> **PROBLEM**
Provide only the number of lines below in which the string "dioxide" occurs.
========================
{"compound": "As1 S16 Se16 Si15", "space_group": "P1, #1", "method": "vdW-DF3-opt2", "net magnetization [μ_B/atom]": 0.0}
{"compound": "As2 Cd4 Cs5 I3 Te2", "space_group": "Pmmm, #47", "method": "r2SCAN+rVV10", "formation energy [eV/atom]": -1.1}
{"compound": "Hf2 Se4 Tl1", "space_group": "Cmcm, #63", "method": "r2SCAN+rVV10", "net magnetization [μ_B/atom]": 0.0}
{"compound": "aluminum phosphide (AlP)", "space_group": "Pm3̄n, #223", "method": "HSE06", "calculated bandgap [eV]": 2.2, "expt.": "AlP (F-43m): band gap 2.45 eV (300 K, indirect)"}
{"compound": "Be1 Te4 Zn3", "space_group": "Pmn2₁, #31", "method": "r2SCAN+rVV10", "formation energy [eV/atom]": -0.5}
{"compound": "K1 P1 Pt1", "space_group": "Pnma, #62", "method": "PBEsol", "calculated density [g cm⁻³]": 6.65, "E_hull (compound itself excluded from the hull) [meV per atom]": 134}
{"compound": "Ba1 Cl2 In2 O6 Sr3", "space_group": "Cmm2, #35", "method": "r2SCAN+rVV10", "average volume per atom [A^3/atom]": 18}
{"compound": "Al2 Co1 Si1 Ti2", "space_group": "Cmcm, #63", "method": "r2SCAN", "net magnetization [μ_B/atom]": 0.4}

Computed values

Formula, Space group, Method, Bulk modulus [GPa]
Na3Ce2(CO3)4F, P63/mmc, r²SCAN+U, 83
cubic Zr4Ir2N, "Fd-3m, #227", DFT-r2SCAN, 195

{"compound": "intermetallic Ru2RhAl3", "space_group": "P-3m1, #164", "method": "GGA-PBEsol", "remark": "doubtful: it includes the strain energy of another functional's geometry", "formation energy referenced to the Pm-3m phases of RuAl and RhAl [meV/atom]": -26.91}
========================
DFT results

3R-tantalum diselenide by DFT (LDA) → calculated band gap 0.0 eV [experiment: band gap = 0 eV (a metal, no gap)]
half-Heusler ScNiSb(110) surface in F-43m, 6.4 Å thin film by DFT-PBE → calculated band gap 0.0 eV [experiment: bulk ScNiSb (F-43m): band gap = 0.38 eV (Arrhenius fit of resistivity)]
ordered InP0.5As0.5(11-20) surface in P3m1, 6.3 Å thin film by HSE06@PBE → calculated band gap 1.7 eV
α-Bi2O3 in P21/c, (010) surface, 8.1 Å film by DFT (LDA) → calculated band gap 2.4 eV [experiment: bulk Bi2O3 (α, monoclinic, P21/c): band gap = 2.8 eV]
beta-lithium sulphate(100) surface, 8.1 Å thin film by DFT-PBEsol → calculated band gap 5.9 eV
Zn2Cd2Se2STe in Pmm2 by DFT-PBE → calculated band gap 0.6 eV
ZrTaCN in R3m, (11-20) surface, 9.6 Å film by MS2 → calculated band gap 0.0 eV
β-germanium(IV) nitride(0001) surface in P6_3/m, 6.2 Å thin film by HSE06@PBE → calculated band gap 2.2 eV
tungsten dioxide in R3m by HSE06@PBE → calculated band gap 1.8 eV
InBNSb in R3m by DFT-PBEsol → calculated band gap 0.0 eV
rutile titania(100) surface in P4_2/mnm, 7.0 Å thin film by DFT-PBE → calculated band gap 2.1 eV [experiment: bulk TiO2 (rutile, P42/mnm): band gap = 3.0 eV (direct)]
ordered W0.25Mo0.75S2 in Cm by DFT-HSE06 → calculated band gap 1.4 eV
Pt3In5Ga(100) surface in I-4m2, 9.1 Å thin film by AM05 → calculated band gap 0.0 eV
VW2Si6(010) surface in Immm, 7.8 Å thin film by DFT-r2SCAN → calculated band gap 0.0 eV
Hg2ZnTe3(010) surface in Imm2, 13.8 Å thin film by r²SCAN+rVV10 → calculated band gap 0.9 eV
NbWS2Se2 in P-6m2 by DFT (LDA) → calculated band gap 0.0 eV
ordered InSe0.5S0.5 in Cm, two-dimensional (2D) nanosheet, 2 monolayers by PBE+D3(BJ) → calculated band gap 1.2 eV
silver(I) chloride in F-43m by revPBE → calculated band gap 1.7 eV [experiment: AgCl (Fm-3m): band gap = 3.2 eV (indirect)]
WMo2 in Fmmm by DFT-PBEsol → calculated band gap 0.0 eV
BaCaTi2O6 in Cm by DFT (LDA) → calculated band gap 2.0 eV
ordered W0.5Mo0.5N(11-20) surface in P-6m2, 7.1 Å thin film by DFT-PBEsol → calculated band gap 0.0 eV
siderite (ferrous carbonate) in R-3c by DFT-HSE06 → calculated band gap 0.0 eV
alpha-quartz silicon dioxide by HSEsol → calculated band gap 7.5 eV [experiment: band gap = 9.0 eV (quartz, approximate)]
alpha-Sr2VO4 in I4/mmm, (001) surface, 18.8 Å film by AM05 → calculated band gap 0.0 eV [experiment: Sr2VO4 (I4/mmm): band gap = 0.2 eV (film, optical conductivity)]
========================
> **REPLY TO THE TASK**
2